Read technology's founding documents
Often times the fastest way to understand a technology at its core is to read the first thing ever produced about it by its creator. Sadly, these papers/demos aren't often suggested as a good introduction to the technology. The modern docs may be up to date, but often are super bloated with all the features that have crept in, or worse, are trying to sell you on a ton of features that aren't unique to it at all.
Have you ever visited a website and it promises to be the "data cloud" or the "deployment operating system"...yes but what exactly is your unique tech. Frequently, the original announcement/paper is easy to read and cuts to the core of the concept.
Take for example the Web. The modern Web has a million topics to learn like HTML, Javascript, servers, databases, etc. But, what is the web at its core? Tim Berners-Lee first presented his idea in this now famous proposal: https://www.w3.org/History/1989/proposal.html.
It even has cool pictures of computers with lightning bolt arrows connecting them (A lot of these founding documents have character and flare to them since they came out raw from the creator).
The proposal discusses nuanced decisions about the web's architecture that we often take for granted, like how hyperlinks should work and why tagging isn't a good way to organize data.

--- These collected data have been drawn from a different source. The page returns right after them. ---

DFT results

| Compound | Space group | Case | Method | Remark | Result | measured |
|---|---|---|---|---|---|---|
| Cd2HgS2Se | I-4m2 | As substituting for S, 1 in 10 | r2SCAN0 | doubtful | calculated widest gap in the density of states around E<sub>F</sub> 0.883 eV; calculated energy of the lowest unoccupied state relative to the highest occupied state 0.883 eV; total spin moment per cell 1 μB | - |
| YSc5InN7 | Cm | neutral Sc vacancy (site 4 of 5), 28-atom cell | DD-RSH-CAM | doubtful: a hybrid seldom loses a moment, so this one has probably kept a false state from its start | calculated widest gap in the density of states around E<sub>F</sub> 1.389 eV; calculated energy of the lowest unoccupied state relative to the highest occupied state 0.000 eV; total spin moment per cell 0.167 μB; maximum site-projected spin moment 0.520 μB | - |
| Sc2PbZrO6 | R3 | Fe substituting for Sc (site 2 of 2), 1 in 8 | HSE06 | - | calculated widest gap in the density of states around E<sub>F</sub> 2.884 eV; calculated energy of the lowest unoccupied state relative to the highest occupied state 2.884 eV; total spin moment per cell 5 μB; maximum site-projected spin moment 4.210 μB | - |
| orthorhombic MgSiN<sub>2</sub> | - | point defect Ni<sub>Si</sub>, 1 in 8 | TASK | - | calculated widest gap in the density of states around E<sub>F</sub> 3.362 eV; calculated energy of the lowest unoccupied state relative to the highest occupied state 0.263 eV | undoped MgSiN2 (Pna21): band gap = 5.6 eV (X-ray emission and absorption) |
| Pb3Sn2S4Se | Imm2 | neutral Pb interstitial, 30-atom cell | HSE06 | - | calculated widest gap in the density of states around E<sub>F</sub> 0.265 eV; calculated energy of the lowest unoccupied state relative to the highest occupied state 0.265 eV | - |
| Tl2InBiBr6 | R3 | - | r²SCAN | - | calculated widest gap in the density of states around E<sub>F</sub> 1.836 eV; calculated energy of the lowest unoccupied state relative to the highest occupied state 1.836 eV | - |
| CdZn<sub>3</sub>Se<sub>2</sub>Te<sub>2</sub> | #38 | point defect Se<sub>Te</sub>[0] (next to 2 Cd and 2 Zn), 32-atom cell | mBJ | - | calculated widest gap in the density of states around E<sub>F</sub> 1.930 eV; calculated energy of the lowest unoccupied state relative to the highest occupied state 1.930 eV | - |
| Ba<sub>2</sub>AgO<sub>6</sub>I | #148 | point defect V<sub>Ag</sub>[0], 40-atom cell | r²SCAN | - | calculated widest gap in the density of states around E<sub>F</sub> 1.638 eV; calculated energy of the lowest unoccupied state relative to the highest occupied state 0.000 eV | - |
| CdO | Pm-3n | - | HSE06 | - | calculated widest gap in the density of states around E<sub>F</sub> 1.553 eV; calculated energy of the lowest unoccupied state relative to the highest occupied state 1.553 eV | CdO (Fm-3m): band gap = 0.8 eV |
| lithium uranium oxide (Li<sub>6</sub>UO<sub>6</sub>) | #166 | point defect N<sub>O</sub>, 1 in 24 | DD-r2SCANH | doubtful | calculated widest gap in the density of states around E<sub>F</sub> 3.901 eV | - |
| gallium nitride (GaN) | #136 | point defect Cu<sub>i</sub>[0], 32-atom cell | HSE06 | - | calculated widest gap in the density of states around E<sub>F</sub> 2.547 eV; calculated energy of the lowest unoccupied state relative to the highest occupied state 0.000 eV | undoped GaN (P63mc): band gap = 3.3 eV (298 K) |
| Sc2GeO5 | C2/c | - | r2SCAN+rVV10 | - | calculated widest gap in the density of states around E<sub>F</sub> 4.935 eV; calculated energy of the lowest unoccupied state relative to the highest occupied state 4.935 eV | - |
| SnGe7Se8 | Pm | neutral Se vacancy (site 5 of 8), 32-atom cell | r2SCANh | - | calculated widest gap in the density of states around E<sub>F</sub> 0.918 eV; calculated energy of the lowest unoccupied state relative to the highest occupied state 0.918 eV | - |
| iron zirconium bromide (FeZrBr<sub>6</sub>) | #12 | - | r2SCAN0 | doubtful | calculated widest gap in the density of states around E<sub>F</sub> 4.313 eV | - |
| sodium aluminum arsenide (Na<sub>3</sub>AlAs<sub>2</sub>) | #72 | point defect V<sub>Al</sub>[0], 48-atom cell | HSE06+SOC | doubtful | calculated widest gap in the density of states around E<sub>F</sub> 0.442 eV | - |
| Sb<sub>2</sub>SnSe<sub>5</sub> | #1 | - | HISS+SOC | - | calculated widest gap in the density of states around E<sub>F</sub> 2.398 eV; calculated energy of the lowest unoccupied state relative to the highest occupied state 2.398 eV | - |
| Zn3Se2Te | P3m1 | As substituting for Se (site 1 of 4), 1 in 16 | HSE06 | - | calculated widest gap in the density of states around E<sub>F</sub> 1.667 eV; calculated energy of the lowest unoccupied state relative to the highest occupied state 0.000 eV | - |
| HfGe<sub>2</sub>SiO<sub>8</sub> | #6 | point defect V<sub>Ge</sub>[0] (site 1 of 2), 48-atom cell | HSE06 | - | calculated widest gap in the density of states around E<sub>F</sub> 2.212 eV; calculated energy of the lowest unoccupied state relative to the highest occupied state 0.192 eV; total spin moment per cell 4 μB; maximum site-projected spin moment 0.722 μB | - |
| strontium bismuth oxide (Sr<sub>2</sub>Bi<sub>2</sub>O<sub>5</sub>) | #62 | - | HSE03 | - | calculated widest gap in the density of states around E<sub>F</sub> 3.062 eV; calculated energy of the lowest unoccupied state relative to the highest occupied state 3.062 eV | - |
| cadmium gallium hafnium oxide (Cd<sub>3</sub>Ga<sub>2</sub>HfO<sub>8</sub>) | #8 | point defect Hf<sub>Cd</sub>[0] (site 3 of 3), 28-atom cell | TM | - | calculated widest gap in the density of states around E<sub>F</sub> 0.947 eV; calculated energy of the lowest unoccupied state relative to the highest occupied state 0.422 eV | - |
| 2H-SnS<sub>2</sub> | - | - | DD-r2SCANH | - | calculated widest gap in the density of states around E<sub>F</sub> 2.604 eV; calculated energy of the lowest unoccupied state relative to the highest occupied state 2.604 eV | band gap = 2.22 eV (CdI2 type, single crystal, 300 K, indirect, allowed transitions, optical absorption) |
| BaCrO4 | I41/amd | Cs substituting for Ba, 1 in 6 | TPSSh | doubtful | calculated widest gap in the density of states around E<sub>F</sub> 2.848 eV; total spin moment per cell 1 μB; maximum site-projected spin moment 0.137 μB | undoped BaCrO4 (Pnma): band gap = 2.6 eV |
| BaVO<sub>3</sub>Cl | #62 | point defect F<sub>O</sub> (2-fold site), 1 in 24 | HISS | - | calculated widest gap in the density of states around E<sub>F</sub> 4.029 eV; calculated energy of the lowest unoccupied state relative to the highest occupied state 4.029 eV; total spin moment per cell 1 μB; maximum site-projected spin moment 0.813 μB | - |
| NaLaNiWO6 | P21/m | - | HSE06 | - | calculated widest gap in the density of states around E<sub>F</sub> 4.056 eV; calculated energy of the lowest unoccupied state relative to the highest occupied state 4.056 eV; maximum site-projected spin moment 1.741 μB | - |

Who would have thought you could learn about what the web is without a single mention of Javascript?
More technologies
Node.js
Ryan Dahl, the creator of Node, gave this presentation back in 2009: https://www.youtube.com/watch?v=ztspvPYybIY. He lays out the new async properties of the runtime as compared to the common blocking runtimes of most server environments. It's not just about JS on the server!
Immediate Mode GUIs
If you've only ever written UI in React, you've been spoiled by having a programming model that lets you simply declare your UI on each render, and not have to worry about updating the underlying DOM. This is effectively an immediate mode paradigm. The alternative, and historically more common one, is "retained mode" where the programmer is responsible for all the stateful and detailed work of managing all the UI objects (adding, removing, etc) on every state update.
Casey Muratori has this fantastic article and a presentation where he (as far as I know) introduces the concept of immediate mode programming as applied to GUIs.
Ruby on Rails
Rails was launched in an era when there weren't any batteries included web frameworks. That was its key contribution, summed up in the original How to Build a Blog in 15 Minutes with Rails live demo. Today, this demo doesn't look like much because almost every language has its own framework inspired by Rails. But before Rails, any one of these features could hundreds of lines of code, and dozens of decisions about code structure, file organization, etc.
The Relational Data Model
In 1969, Edgar F. Codd introduced A Relational Model of Data for Large Shared Data Banks. It describes what we know of today as relational databases. The first few pages are definitely worth a read (after that it gets pretty academic and mathy). It compares the relational model to the other approaches of the time, such as hierarchical and network based models.
React.js
The creators of React at Facebook gave a talk at JSConf in 2013 that spelled out its core ideas. I like how nervous Jordan Walke seems even though he's in the midst of revolutionizing web development.
Clearly these are skewed towards web development, but I think it applies pretty generally. Some other examples you could lookup yourself are: The Unix Papers, Turing (annotated), and Fielding's dissertation on REST. Of course, you'll need the modern docs to get your job done, but these original docs will help you get the overall picture as to why you should use the tech in the first place.